My latest installment of This Week in Minor League History at Baseball Prospectus includes a look at no-hitters by four pitchers who spent time with the Padres. Mickey Lolich, Fred Norman, and Larry Andersen all came up elsewhere and spun theirs as members of other organizations. Right-hander Dave Freisleben, however, notched his while with the Padres Triple-A affiliate, the Hawaii Islanders.
The Padres selected Freisleben in the fifth round of the 1971 June draft (Andersen, coincidentally, was taken by the Cleveland Indians two rounds later) out of a Texas high school. After going 7-3 in his pro debut for Tri-City of the Northwest League, Freisleben enjoyed a 17-9 showing for Alexandria of the Texas League in 1972. He led the league in wins and also in ERA (2.32). Not bad for a 20-year-old at Double-A.
Freisleben’s skipper for the Aces was Duke Snider, the former Dodgers outfielder who served as Padres color commentator during their inaugural campaign and who recommended they select Cito Gaston in the expansion draft. Freisleben’s teammates on that squad included Johnny Grubb, Mike Ivie, and Randy Jones.
The next year, at Hawaii, Freisleben led the Pacific Coast League with a 2.82 ERA and 206 strikeouts. He finished second to Tucson’s Glenn Abbott with 16 wins. Freisleben made three more starts for the Islanders in 1974 before being recalled to the big club, for whom he went 9-14 with a 3.66 ERA (97 ERA+) at age 22.
Sadly, Freisleben’s rookie campaign would prove to be his best. After that season, among his top comps at Baseball-Reference were Darryl Kile, Pete Smith, and Mudcat Grant. Those three men won 325 big-league games among them. Freisleben won 34 and was finished by age 27.
It is fitting that one of his top career comps is former Padres right-hander Steve Arlin. The two were even teammates in ’74, and both ended up with eerily similar numbers:
GS IP ERA ERA+ H/9 HR/9 BB/9 K/9 W-L Arlin 123 788.2 4.33 78 9.04 0.70 4.26 5.28 34-67 Freisleben 121 865.1 4.30 83 9.33 0.70 4.47 4.47 34-60
It was almost as if there had been a passing of the torch, from one talented but largely disappointing right-hander to the next. From Freisleben, it passed to Juan Eichelberger, and then to Andy Hawkins. After Hawkins, there was an awkward gap filled briefly by the likes of Ricky Bones and Frank Seminara. Then the relay continued with Joey Hamilton, Matt Clement, Adam Eaton, Justin Germano, Mike Thompson, Josh Geer… It may not be much, but even the humblest traditions deserve to be recognized.

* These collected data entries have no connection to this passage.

Relaxed structures: ScTiFe4

In ScTiFe4, every Fe atom was replaced by Mn, Co or W. Each began in the structure of ScTiFe4, and the atoms and the lattice relaxed within its symmetry.

ScTiFe4 (F-43m), spin-polarized, relaxed in BEEF-vdW (VASP) (doubtful):
{"group": "F-43m", "cell": {"a": 6.901}, "sites": [["Fe", "16e", 0.1248, 0.1248, 0.6248], ["Sc", "4a", 0, 0, 0], ["Ti", "4c", 0.25, 0.25, 0.25]]}

ScTiMn4 (F-43m), spin-polarized, relaxed in r2SCAN (our DFT code) (doubtful):
{"group": "F-43m", "cell": {"a": 7.36}, "sites": [["Mn", "16e", 0.1245, 0.1245, 0.6245], ["Sc", "4a", 0, 0, 0], ["Ti", "4c", 0.25, 0.25, 0.25]]}

ScTiMn4 (F-43m), spin-polarized, relaxed in r2SCAN+rVV10 (our DFT code) (doubtful):
{"group": "F-43m", "cell": {"a": 7.323}, "sites": [["Mn", "16e", 0.1246, 0.1246, 0.6246], ["Sc", "4a", 0, 0, 0], ["Ti", "4c", 0.25, 0.25, 0.25]]}

ScTiW4 (F-43m), relaxed in BEEF-vdW (VASP):
{"group": "F-43m", "cell": {"a": 7.562}, "sites": [["Sc", "4a", 0, 0, 0], ["Ti", "4c", 0.25, 0.25, 0.25], ["W", "16e", 0.1252, 0.1252, 0.6252]]}

ScTiW4 (F-43m), relaxed in r2SCAN+rVV10 (our DFT code):
{"group": "F-43m", "cell": {"a": 7.504}, "sites": [["Sc", "4a", 0, 0, 0], ["Ti", "4c", 0.25, 0.25, 0.25], ["W", "16e", 0.1252, 0.1252, 0.6252]]}

ScTiW4 (F-43m), held on the lattice of ScTiFe4, relaxed in r2SCAN (our DFT code):
{"group": "F-43m", "cell": {"a": 6.948}, "sites": [["Sc", "4a", 0, 0, 0], ["Ti", "4c", 0.25, 0.25, 0.25], ["W", "16e", 0.125, 0.125, 0.625]]}

ScTiW4 (F-43m), held on the lattice of ScTiFe4, relaxed in PBEsol (our DFT code):
{"group": "F-43m", "cell": {"a": 6.753}, "sites": [["Sc", "4a", 0, 0, 0], ["Ti", "4c", 0.25, 0.25, 0.25], ["W", "16e", 0.125, 0.125, 0.625]]}

ScTiW4 (F-43m), held on the lattice of ScTiFe4, relaxed in r2SCAN+rVV10 (our DFT code):
{"group": "F-43m", "cell": {"a": 6.922}, "sites": [["Sc", "4a", 0, 0, 0], ["Ti", "4c", 0.25, 0.25, 0.25], ["W", "16e", 0.125, 0.125, 0.625]]}

Relaxed surfaces of Hf3GeN (Cmcm)

Miller indices refer to the conventional cell with roughly a = 3.4 Å, b = 11.0 Å, c = 8.6 Å. A slab's termination, or an adsorbate's site, needn't be the most stable one. Unless it was free, the lattice is the bulk crystal's, which may come from another functional.

A (130) slab with O added as an adsorbate (Ge8Hf24N8O), relaxed in RPBE with the first 20 atoms held:
41
Lattice="7.6356 0 0 0 8.6148 0 0 0 23.8141" pbc="T T F"
Ge 2.036 6.461 6.078
Hf 4.685 6.461 6.585
Hf 7.353 4.823 6.678
Hf 7.353 8.1 6.678
Ge 0.731 2.154 6.839
N 5.166 4.311 6.862
N 5.166 8.611 6.862
Hf 2.985 0.47 7.2
Hf 2.985 3.838 7.2
Hf 5.635 2.154 7.338
Ge 7.346 6.461 8.807
Hf 2.473 6.461 8.958
Hf 5.144 4.752 9.181
Hf 5.144 8.171 9.181
N 2.898 0.013 9.414
N 2.898 4.294 9.414
Hf 0.683 0.489 9.578
Hf 0.683 3.818 9.578
Hf 3.405 2.154 9.838
Ge 6.149 2.154 9.969
Ge 4.988 6.461 11.355
Hf 0.09 6.461 11.473
Hf 2.811 4.807 11.716
Hf 2.811 8.115 11.715
N 0.588 4.321 11.895
N 0.588 8.601 11.895
Hf 5.974 0.468 12.149
Hf 5.974 3.839 12.149
Hf 1.006 2.154 12.33
Ge 3.75 2.154 12.51
Hf 5.506 6.461 13.979
Hf 0.545 4.77 14.11
Hf 0.545 8.152 14.109
N 6.016 4.327 14.414
N 6.016 8.595 14.415
Ge 2.776 6.461 14.489
Hf 3.794 0.545 14.687
Hf 3.794 3.763 14.687
Hf 6.46 2.154 14.775
Ge 1.422 2.154 15.2
O 4.638 2.154 15.771

A (130) slab with O added as an adsorbate (Ge8Hf24N8O), relaxed in RPBE with the first 20 atoms held:
41
Lattice="7.6356 0 0 0 8.6148 0 0 0 23.8141" pbc="T T F"
Ge 2.036 6.461 6.078
Hf 4.685 6.461 6.585
Hf 7.353 4.823 6.678
Hf 7.353 8.1 6.678
Ge 0.731 2.154 6.839
N 5.166 4.311 6.862
N 5.166 8.611 6.862
Hf 2.985 0.47 7.2
Hf 2.985 3.838 7.2
Hf 5.635 2.154 7.338
Ge 7.346 6.461 8.807
Hf 2.473 6.461 8.958
Hf 5.144 4.752 9.181
Hf 5.144 8.171 9.181
N 2.898 0.013 9.414
N 2.898 4.294 9.414
Hf 0.683 0.489 9.578
Hf 0.683 3.818 9.578
Hf 3.405 2.154 9.838
Ge 6.149 2.154 9.969
Ge 4.973 6.461 11.359
Hf 0.085 6.461 11.48
Hf 2.791 4.791 11.728
Hf 2.791 8.131 11.728
N 0.588 4.312 11.927
N 0.588 8.61 11.927
Hf 5.983 0.436 12.139
Hf 5.982 3.872 12.139
Hf 1.012 2.154 12.359
Ge 3.773 2.154 12.498
Hf 5.516 6.461 14.039
Hf 0.469 4.826 14.208
Hf 0.469 8.096 14.208
N 5.863 0.089 14.413
N 5.863 4.218 14.413
Ge 2.798 6.461 14.372
Hf 3.734 0.508 14.624
Hf 3.734 3.799 14.624
Hf 6.401 2.154 14.728
Ge 1.421 2.154 15.218
O 7.276 6.461 15.214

Freisleben’s best game with the Padres came as a rookie, when he spun 13 shutout innings in a 1-0 victory over the Big Red Machine at home on August 4, 1974. Freisleben took a no-decision because his teammates couldn’t score against ex-Padre Clay Kirby and the Cincinnati bullpen until the 14th. That Reds squad won 98 games, behind a lineup that featured Pete Rose, Joe Morgan, Johnny Bench, and Tony Perez, among many other talented hitters.
Freisleben earned 31 of his 34 big-league victories as a member of the Padres. He headed to Cleveland in a June 1978 trade for left-hander Bill Laxton, then spent the following year in the Toronto bullpen before calling it a career.

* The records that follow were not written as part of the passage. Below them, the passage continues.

Relaxed structures: TaNbO5

Biaxial strain was applied to TaNbO5 in the (001) plane. Positive strain is tensile. Indices refer to the conventional cell of the ordered crystal (Pmn21). The atoms and the rest of the lattice relaxed, so that the only stress is the imposed one.

TaNbO5 (Pmn21), -3% biaxial strain in the (001) plane, relaxed in PBEsol (VASP):
{"group": "Pmn2_1", "cell": {"a": 3.719, "b": 3.784, "c": 13.301}, "sites": [["Nb", "2a", 0, 0.9992, 0.8621], ["O", "2a", 0, 0, 0.6892], ["O", "2a", 0, 0.4998, 0.848], ["O", "2a", 0, 0.4998, 0.1373], ["O", "2a", 0, 0.9998, 0.0013], ["O", "2a", 0, 0.9999, 0.3131], ["Ta", "2a", 0, 0.9998, 0.149]]}

TaNbO5 (Pmn21), -1.5% biaxial strain in the (001) plane, relaxed in PBEsol (VASP):
{"group": "Pmn2_1", "cell": {"a": 3.776, "b": 3.842, "c": 13.121}, "sites": [["Nb", "2a", 0, 0.9643, 0.8575], ["O", "2a", 0, 0.0006, 0.3138], ["O", "2a", 0, 0.0008, 0.6865], ["O", "2a", 0, 0.4902, 0.8494], ["O", "2a", 0, 0.4928, 0.1455], ["O", "2a", 0, 0.9939, 0.0001], ["Ta", "2a", 0, 0.9862, 0.1472]]}

TaNbO5 (Pmn21), +1.5% biaxial strain in the (001) plane, relaxed in PBEsol (VASP):
{"group": "Pmn2_1", "cell": {"a": 3.891, "b": 3.959, "c": 12.795}, "sites": [["Nb", "2a", 0, 0.9372, 0.8533], ["O", "2a", 0, 0.0076, 0.3156], ["O", "2a", 0, 0.0079, 0.6833], ["O", "2a", 0, 0.4838, 0.1497], ["O", "2a", 0, 0.4857, 0.8493], ["O", "2a", 0, 0.9889, 0.9996], ["Ta", "2a", 0, 0.9491, 0.1492]]}

TaNbO5 (Pmn21), +3% biaxial strain in the (001) plane, relaxed in PBEsol (VASP):
{"group": "Pmn2_1", "cell": {"a": 3.949, "b": 4.018, "c": 12.648}, "sites": [["Nb", "2a", 0, 0.929, 0.8518], ["O", "2a", 0, 0.0113, 0.3164], ["O", "2a", 0, 0.0124, 0.6822], ["O", "2a", 0, 0.4836, 0.1509], ["O", "2a", 0, 0.4868, 0.8487], ["O", "2a", 0, 0.9885, 0.9995], ["Ta", "2a", 0, 0.9379, 0.1505]]}

TaNbO5 (Pmn21), +3% biaxial strain in the (001) plane, other dimensions held, relaxed in PBEsol (VASP):
{"group": "Pmn2_1", "cell": {"a": 3.949, "b": 4.018, "c": 12.955}, "sites": [["Nb", "2a", 0, 0.9385, 0.8535], ["O", "2a", 0, 0.007, 0.3145], ["O", "2a", 0, 0.0087, 0.6836], ["O", "2a", 0, 0.4907, 0.1494], ["O", "2a", 0, 0.4952, 0.85], ["O", "2a", 0, 0.9898, 0.9996], ["Ta", "2a", 0, 0.9468, 0.1493]]}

Freisleben’s 13-shutout-innings of the Big Red Machine in 1974 ranks as one of the top starts in Padre history! Here’s a few fun facts I dug up about Dave for a Friar Faithful article a couple of years ago …
http://sdpf.blogspot.com/2006/06/top-100-san-diego-padres-82-dave.htm
You have to wonder if Dave F. hurt his arm sometime in 1976 and was never the same thereafter. He began his ’76 campaign on May 24th with two consecutive shutouts (and actually 3 consecutive shutout starts) and (eerily following the 1975 campaign of Joe McIntosh) enjoyed a 1.52 ERA after a start 4 weeks hence. Thereafter it was all downhill … both for Dave and the ’76 squad.
On a personal note, as a twelve-year-old that summer was the first time I saw my beloved Pads play in person (and also, perchance, stayed at the same hotel with them, where among others I got Dave’s autograph) in a deadly 5-game series with Cincinnati at the end of July, where they were swept by the Big Red Machine.
Also another odd parallel with Steve Arlin . . . both of them headed to Cleveland immediately after their time with the Pads.